EXERCISE INSTRUCTIONS
In the passage on World Cup protests in Brazil, what theme music did one protester play on a horn?

QUOTED PASSAGE
This position has been echoed continuously in the US media. The Washington Post has carried headlines that have read, “In Brazil,smiles, parties have replaced protests” and “A nation’s haves, have nots unite for a common cause.” No need to pick on the Post, as this has been “the line” in multiple media outlets over the last several weeks.

As is often the case with the mainstream media, they have started with an indisputable truth and then have chosen to draw conclusions that match their own embedded perspective: a perspective shaped by Sepp Blatter, his broadcast partners and a blinkered reality of hotels and black SUVs. It is certainly true that the million-person protests have not taken place during the World Cup, as they did during the 2013 Confederation’s Cup. But the conclusion that now everything is awesome and “parties have replaced protests” is simply not true. I recently returned from Brazil and saw a different reality. The fact is that there are protests, strikes and battles with police happening every day. In the favelas, there are demonstrations against the police occupations that are happening because of the Cup. (Here is a terrific photo essay by Andalusia Knoll that shows images from all the World Cup protests that are not happening.)

If the protests are far smaller than the ones a year ago, it is because the streets are militarized down to the last inch, ruled by a military police force who are tear-gassing any group of people who attempt to gather and raise political demands.

I attended one of these “FIFA Go Home” demonstrations, and it was a fearful exercise in state intimidation. The gathering was at a public square. An hour before the start of the march, the square was already surrounded by riot police with machine guns in hand. One would have had to gently push aside and say “excuse me” to someone with a machine gun and a badge just to get there. This was daunting for me as a gringo journalist. Imagine if you are someone with a family, a job and a life that you had to return to following the Cup.

Then once we gathered together, the police would, every few minutes, randomly pick out someone in the crowd of 500 and search their bag. People would chant and yell at the police, but five other officers surrounded the one doing the searching, all with their fingers on the trigger of their automatic weaponry. One protester took out a horn and played Darth Vader’s theme music from Star Wars, but other than that there was little anyone could do. Then when the march was finally underway, the demonstrators were gassed by the military police. One police officer, as caught by the Associated Press, fired live ammunition in a panicky fashion over the heads of protesters. Then the riot police moved in with baseball bat–sized batons.

EXERCISE DATA

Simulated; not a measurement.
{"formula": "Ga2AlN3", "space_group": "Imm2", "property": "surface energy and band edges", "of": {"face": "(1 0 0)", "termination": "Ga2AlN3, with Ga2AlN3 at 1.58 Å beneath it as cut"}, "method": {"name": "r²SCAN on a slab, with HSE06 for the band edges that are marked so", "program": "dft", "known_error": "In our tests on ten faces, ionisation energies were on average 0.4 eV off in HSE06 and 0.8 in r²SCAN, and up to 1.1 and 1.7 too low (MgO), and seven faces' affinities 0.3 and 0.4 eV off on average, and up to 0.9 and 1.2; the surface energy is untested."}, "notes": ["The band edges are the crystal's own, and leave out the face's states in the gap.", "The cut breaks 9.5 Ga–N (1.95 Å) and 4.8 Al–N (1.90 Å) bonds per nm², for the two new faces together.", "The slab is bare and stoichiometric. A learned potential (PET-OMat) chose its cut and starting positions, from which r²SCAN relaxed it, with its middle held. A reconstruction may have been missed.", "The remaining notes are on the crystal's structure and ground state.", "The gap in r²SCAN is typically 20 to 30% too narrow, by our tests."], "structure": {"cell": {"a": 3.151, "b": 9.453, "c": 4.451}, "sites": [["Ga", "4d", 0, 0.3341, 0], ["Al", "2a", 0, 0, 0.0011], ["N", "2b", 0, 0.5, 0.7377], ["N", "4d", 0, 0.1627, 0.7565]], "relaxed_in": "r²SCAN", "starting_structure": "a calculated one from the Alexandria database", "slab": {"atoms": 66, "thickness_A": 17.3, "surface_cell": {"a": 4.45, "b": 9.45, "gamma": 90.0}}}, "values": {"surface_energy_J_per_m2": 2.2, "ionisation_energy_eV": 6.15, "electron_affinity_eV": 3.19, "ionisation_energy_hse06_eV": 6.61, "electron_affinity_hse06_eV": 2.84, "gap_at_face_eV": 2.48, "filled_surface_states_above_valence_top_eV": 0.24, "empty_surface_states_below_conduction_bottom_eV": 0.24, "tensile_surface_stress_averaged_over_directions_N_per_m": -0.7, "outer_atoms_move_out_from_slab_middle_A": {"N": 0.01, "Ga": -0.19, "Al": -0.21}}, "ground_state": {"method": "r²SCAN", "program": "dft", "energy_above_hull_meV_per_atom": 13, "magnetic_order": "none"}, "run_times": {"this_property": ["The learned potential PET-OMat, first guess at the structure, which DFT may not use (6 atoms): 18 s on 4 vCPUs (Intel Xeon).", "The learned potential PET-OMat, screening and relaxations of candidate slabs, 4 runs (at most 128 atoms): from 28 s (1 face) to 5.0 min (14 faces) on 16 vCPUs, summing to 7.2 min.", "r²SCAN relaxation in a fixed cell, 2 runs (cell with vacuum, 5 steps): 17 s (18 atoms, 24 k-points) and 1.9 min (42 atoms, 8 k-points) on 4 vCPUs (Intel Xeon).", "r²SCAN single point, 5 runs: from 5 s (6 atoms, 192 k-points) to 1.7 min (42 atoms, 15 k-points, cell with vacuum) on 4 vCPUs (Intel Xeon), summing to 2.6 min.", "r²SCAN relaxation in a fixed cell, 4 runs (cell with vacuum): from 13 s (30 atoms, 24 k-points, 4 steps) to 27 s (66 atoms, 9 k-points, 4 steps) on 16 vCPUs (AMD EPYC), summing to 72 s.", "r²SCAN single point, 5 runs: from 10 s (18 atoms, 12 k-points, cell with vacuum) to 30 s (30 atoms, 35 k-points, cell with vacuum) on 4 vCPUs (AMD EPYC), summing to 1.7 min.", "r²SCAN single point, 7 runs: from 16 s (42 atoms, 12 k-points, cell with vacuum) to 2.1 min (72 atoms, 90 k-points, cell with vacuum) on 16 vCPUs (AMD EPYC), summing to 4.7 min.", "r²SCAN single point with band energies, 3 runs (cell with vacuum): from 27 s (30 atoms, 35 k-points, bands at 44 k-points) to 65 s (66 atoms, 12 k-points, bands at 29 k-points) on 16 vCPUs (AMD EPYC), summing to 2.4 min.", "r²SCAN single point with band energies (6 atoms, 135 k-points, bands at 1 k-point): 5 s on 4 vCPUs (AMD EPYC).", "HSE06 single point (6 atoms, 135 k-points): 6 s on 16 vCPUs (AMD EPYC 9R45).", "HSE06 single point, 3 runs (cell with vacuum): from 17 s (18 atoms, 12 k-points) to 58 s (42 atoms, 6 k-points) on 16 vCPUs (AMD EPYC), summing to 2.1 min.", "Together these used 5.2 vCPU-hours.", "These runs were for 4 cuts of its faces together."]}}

ANSWER FOR THIS EXERCISE
Darth Vader's theme music from Star Wars.